Christmas and Thanks-giving were the only two holidays I really decked out the table even though it's just the three of us. We of course, do celebrate Easter, but not usually with a big fussy meal as Easter always falls on a Sunday and with going to church, there isn't the same time available to fix a special spread.
Our newest food tradition is to have a prime rib roast. I've always purchased them at Costco as I love their meats. I did notice this year, though after-the-fact, that Costco was definitely not the least expensive. Local chain groceries were selling them cheaper. I did not check on them at the groceries, so I don't know if their quality was the same or not.
This year's rib roast was a 5.5-lb piece of deliciousness...once it was cooked of course. A five to six pound roast is usually a good size for us, and I thought it should be perfect for the toaster oven as well.
Since I'd purchased the roast almost a week before Christmas, I stuck it in the freezer, removing it just two days before to thaw in the refrigerator.
I hadn't checked it until I took it out a few hours prior to cooking, and using my instant read thermometer discovered it was still pretty cold at it's core, like below 28° ! I had some concerns about how much time to allow.
The first year I made the rib roast, I also found this seasoning blend at Costco and have used it each time. It smells so-o-o good when it's cooking and tastes delicious too.
|Unwrapped, ready for seasoning.|
Covered with seasoning and ready to stick into the oven. The pan I used is the broiling pan that came with the oven. It was ideal and caught all the fat that melted off the roast.
Oh yum, it looks and smells wonderful. It should be obvious, due to its size and height, that I used the lower rack. I followed the guidelines for roasting that are on the back of the seasoning package which were 14-17 minutes per pound at 325° F. At the time it should have been done it was still quite far from the needed internal temperature and ultimately took an additional half hour or more to reach temperature, and then still had to rest for 30 minutes. I don't believe the additional time required was any fault of the toaster oven, but rather due to the roast being still in a rather frosty state inside.

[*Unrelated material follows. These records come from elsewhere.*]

Simulation summary

## Sc2PdAgGa4 (space group Amm2)
r2SCAN results
imaginary part of the interband dielectric function at 3 eV: 14
imaginary part of the interband dielectric function at 5 eV: 8.5

## In$_{12}$Ga$_{7}$Sn (space group R-3)
r2SCAN results
per-atom electron population of the occupied Ga(4p) states: 1.9
occupied Ga 4p band center relative to the Fermi level: -3.50 eV
per-atom electron population of the occupied Sn(5s) states: 1.4
occupied Sn 5s band center relative to the Fermi level: -6.70 eV
per-atom electron population of the occupied Sn(5p) states: 2.3
occupied Sn 5p band center relative to the Fermi level: -3.43 eV

## Sr$_{2}$Ti$_{6}$O$_{11}$N$_{2}$ (space group Cm)
r2SCAN results
atomic volume: 12 A^3/atom

## C$_{11}$H$_{12}$ClO$_{4}$P (space group P-1)
r2SCAN+rVV10 results
electron mass parallel to the b-axis: 1.3 m_e
electron effective mass along a direction 2° from [100]: 27 m_e

## NaBa$_{3}$NpO$_{6}$ (space group R-3c)
r2SCAN+U results
energy above the ground-state hull: 0.0 meV/atom
crystallographic density D$_{x}$: 6.50 g cm⁻³

## FrSeF6 (space group R-3m)
r2SCAN shifted to the HSE06 gap results
computed blueshift of the absorption onset from the bandgap: 0.14 eV
threshold energy for direct absorption of 10 per micrometer: 1.92 eV
α at 589 nm (direct transitions only): 0.00 per μm
ideal PCE at 0.5 μm absorber thickness (direct transitions only): 3.0 %

## Tl$_{3}$InV$_{2}$Cl$_{9}$ (space group C2/m)
r2SCAN+U+rVV10 results
formation enthalpy: -1.3 eV per atom

## Pd$_{3}$PtAl$_{4}$ (space group R3)
r2SCAN results
Pd 4d PDOS at E$_{F}$ (states/eV/Pd atom): 0.12
Pt 5d PDOS at E$_{F}$ (states/eV/Pt atom): 0.17
Al 3p PDOS at E$_{F}$ (states/eV/Al atom): 0.23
(000-1) face of 4H-SiC terminated by hydrogen, neutral O atom on C's site, 0.98 nm² cell by rev-vdW-DF2//r2SCAN+rVV10 (remark: r2SCAN+rVV10 missed its lab check; a state is metallic, and so sensitive to the k-mesh; includes a rearrangement of the surface) -> segregation energy from the fifth atomic layer to the top atomic layer, with that site's H gone to the gas as ½ H2 (negative if favourable) -1.39 eV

trigonal BaSi$_{2}$, at 4 GPa | PBEsol | ΔV/V$_{0}$: -6.072 %
YSc$_{2}$Ga$_{2}$N$_{5}$ (R$\bar{3}$m, No. 166), using the YSc$_{2}$In$_{2}$N$_{5}$ cell parameters | PBEsol | mean nearest-neighbour (NN) spacing: 2.293 Å | mean distance d$_{avg}$ of the 6 nearest atoms from the Ga site: 2.268 Å
SrAg$_{2}$ZrTe$_{4}$ (Cmm2, No. 35) | AM05 | ΔH$_{f}$: -0.68 eV/atom
Zn$_{2}$NCl (P3m1, No. 156) | PBE+D3(BJ) (remark: without LO-TO splitting) | top zone-centre optical mode: 585 cm⁻¹
EuScNi$_{4}$B$_{4}$ (P4mm, No. 99) | PBE+U | cell volume per atom: 12.0 A^3/atom
CsCrSn$_{3}$O$_{8}$ (Cm, No. 8) | PBE+U | ΔH$_{f}$: -2.14 eV/atom
NiPS$_{3}$, freestanding sheet, in-plane ε$_{xx}$ = ε$_{yy}$ = +4.5% | optB88-vdW (remark: doubtful) | electron work function: 5.36 eV
Ga$_{2}$Al$_{3}$BP$_{6}$ (P3m1, No. 156) | PBE | computed smallest direct gap: 0.609 eV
CuOSSc (space group No. 129) by PBEsol → static dielectric constant κ 42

DFT results

compound, symmetry, system, theory, remark, result
Ti4Mo3, C2/m, -, PBEsol, -, enthalpy of formation -0.12 eV/atom
NiAs-type PtSn, P63/mmc, "Mn substituting for Pt, 25% Mn", PBEsol, -, N(E) within ~0.4 eV of E_F 0.429 states/eV per atom; DOS spin polarization near E_F -7.99 %; net spin magnetic moment per cell 3.067 Bohr magnetons; maximum site-projected spin moment 3.172 Bohr magnetons
LaPdGaAl, R3m, -, PBEsol, -, Debye temperature derived from elastic moduli 296.2 K
ullmannite-type IrSbSe, -, "(001) surface plane, 12.4 Å film", r2SCAN, -, E_vac − E_VBM 5.07 eV
Mn2AuC, R-3m, "(11-20) surface plane, 7.2 Å film", HSE03, doubtful, electron work function 4.08 eV
ordered Mg0.25Cd0.75Se, P-43m, "Bi_Se defect, 1 in 16", PBEsol, -, substitution energy E_sub 2.89 eV
ZrSnS2Te2, Pm, -, rVV10, -, V/N 29.1 Å³ per atom
Cs2PdSeTe, Imm2, "neutral Cs interstitial, 35-atom cell, from the pure elements", r2SCAN, -, formation energy E_f 1.22 eV
muriate of potash, -, "V_Cl^0 defect, 32-atom cell, K-rich", PBEsol, -, formation energy E_f 0.47 eV
Pt2NiAl3, P-4m2, "Pd substituting for Pt, 1 in 8", HSE06, -, N(E) within ~0.4 eV of E_F 0.367 states/eV per atom
Ba2Au5Ge3, P-4m2, "V_Au^0 defect (site 4 of 4), 30-atom cell", PBEsol, -, N(E) within ~0.4 eV of E_F 0.359 states/eV per atom
Co3Si, P63/mmc, "Mg_Si defect, 1 in 6", r2SCAN, -, substitution energy E_sub 0.05 eV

You can see here where it is plattered, that it turned out beautifully, and to just the right level of doneness for our tastes. We ate heartily, and had leftovers that were reheated on a plate, sliced and put into a sandwich or two, and then finally, the bones were cleaned of meat, then boiled for several hours, picked again for any missed meaty pieces and the broth and remaining meat, along with some vegetables and barley were turned into a hearty soup. So while this rib roast is a pricey cut of meat, we only indulge in it once a year, and we eat from it for a number of meals.
And once again, the toaster oven proved to be an excellent kitchen tool in the absence of a 'normal' oven.